I'm meeting my boyfriends parents this weekend for the first time. We've been dating since the end of August, and he met my wacky family over the holidays. I'm more in need of my family's approval or interest in my life than he is with his, which is why I'm meeting his three months later. Not that I'm keeping track. My sister and I are pretty close (she calls, vents to me about stuff, I listen happy I don't have five kids that sap my energy and money), and as much as she needs to accomplish things, I think she secretly likes the fact I stand by my convictions of not complicating my life and living for me. Plus, I watch my nieces and nephews often, including once a year for a whole week or so when my sister and brother-in-law go on a cruise to keep their sanity. Back to the parent meet 'n' greet. I was looking in the mirror the other night, playing around with my hair Cyndi Lauper 80's style and told Bob I was going to wear it like that when I met his parents. He actually had to ask me if I was serious, adding with a laugh, "With you I never know what you'll do". A disgustingly, 'awwww' moment for me, but wow...... He apparently likes these things about me.....

Tuesday, January 11, 2005

Spank me.

This sucks. Sure, I'm thankful to be alive, healthy, blah, blah, but, today I turned 32 and I feel I am not living up to my potenial, or sharing enough of my intellect with the world. I'm not sure what the solution is, but it is something I am giving thought to again, after about a ten-year respite.

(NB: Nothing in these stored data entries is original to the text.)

Computed values

| Formula | Space group | Functional | Result |
|---|---|---|---|
| MnZr2N3 | Immm | r²SCAN | E_form -1.5 eV/atom |
| ZnV2O4 | I41/a | r2SCAN+U | elastic stiffness C16 -3.6 GPa |
| C10H11MnO3 | P21/m | r2SCAN+rVV10 | atomic volume 9 Å³/atom |
| Sr2MgNi3Sn4 | P-4m2 | r²SCAN | real part of the relative permittivity at 633 nm -3.8; imaginary part of the dielectric function at 633 nm 10 |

With HSE06@PBE, we obtain for lithium nitrate (LiNO3) in R-3c, No. 167 (+1.5% uniaxial deformation along [1-100]) a calculated lowest direct band-gap energy E$_{dir}$ of 5.574 eV.
With PBE+U, we obtain for Ag$_4$CrNi$_3$O$_8$ in No. 166 a cell length a of 6.038 angstrom and a c-axis length of 17.04 angstrom.
With MACE-MPA-0 (machine-learned potential), we obtain for AuSi$_2$ in No. 61 a formation enthalpy of 0.1 eV/atom.
Calculations on Fe7Ni in Cmmm with GGA-PBEsol yield a net spin moment of 2.0 μB per atom.
With PET-OMat-S (machine-learned potential), we obtain for PtPd$_6$Cu in No. 123 a volume per atom of 15 Å3/atom.
Calculations on ordered Zn$_{0.5}$Cd$_{0.5}$S$_{0.5}$Se$_{0.25}$Te$_{0.25}$ in No. 39 with r²SCAN yield a formation enthalpy of -0.7 eV/atom.
Calculations on CuGa$_4$MnSe$_8$ in No. 160 (biaxially strained by +1.5% in the (0001) plane) with SevenNet-0 (machine-learned potential) yield a total energy per atom referenced to zero strain of 3.417 meV atom⁻¹ and a mean in-plane stress σ$_∥$ (positive = tensile) of 1.643 GPa.
With HSE, we obtain for Pd$_2$Co$_3$Pt$_2$Ni in No. 119 (biaxially strained by -1.5% in the (100) plane) (remark: doubtful: the cells may differ in a second way, such as a distortion that only some of them made, so their differences needn't come from the stated change) a near-Fermi-level density of states (DOS, window half-width ≈ 0.2 eV) of 0.305 states/eV per atom.
With LDA, we obtain for Sc4IrCo in P4/mmm a spin polarization around the Fermi energy of 3.57 %, a maximum site-projected spin moment of 0.344 μ_B, a magnetocrystalline anisotropy energy (positive for an easy axis) of -0.001 meV atom⁻¹, a magnetocrystalline anisotropy constant K (K > 0 for an easy axis) of -0.012 MJ/m³ and an orbital magnetic moment μ$_L$ of the most magnetic species of 0.017 μ_B.
With HSE, we obtain for Zr3Co2Cu3 in P-62m a calculated electronic band gap of 0.0 eV.
In experiments on unstrained SrFeO3 (perovskite, Pm-3m), the ordered moment is 2.7 μB (for Fe, 77 K, helical spin structure). Calculations on cubic perovskite SrFeO$_3$ (biaxially strained by +1% in the (001) plane) with GGA-PBEsol yield a near-Fermi-level density of states (DOS, window half-width ≈ 0.2 eV) of 0.227 states/eV per atom, a spin polarization around the Fermi energy of -29.58 %, a maximum site-projected spin moment of 2.790 μ_B, a total energy per atom referenced to zero strain of 2.052 meV atom⁻¹ and a mean in-plane stress σ$_∥$ (positive = tensile) of 3.215 GPa.
Calculations on AmNTe in P4/nmm with HSEsol yield a maximum site-projected spin moment of 5.105 μ_B.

Of course, in my mind, I should have it figured out by the end of the day, ignoring the fact it's taken me 32 years to still not know...
I share my birthday with cool music notables such as Slim Harpo, Naomi Judd, and Vicki Peterson, so....well, nothing really, I just thought that was cool. I'm not bummed out about my seemingly unused potential, more angry and pissed. Fortunately, those elements kick my ass into gear rather than defeat my psyche... I always thought how lucky people are who know exactly what they want to do in life, but, despite not having found my 'calling', I am glad that I have many varied interests and strengths. Word.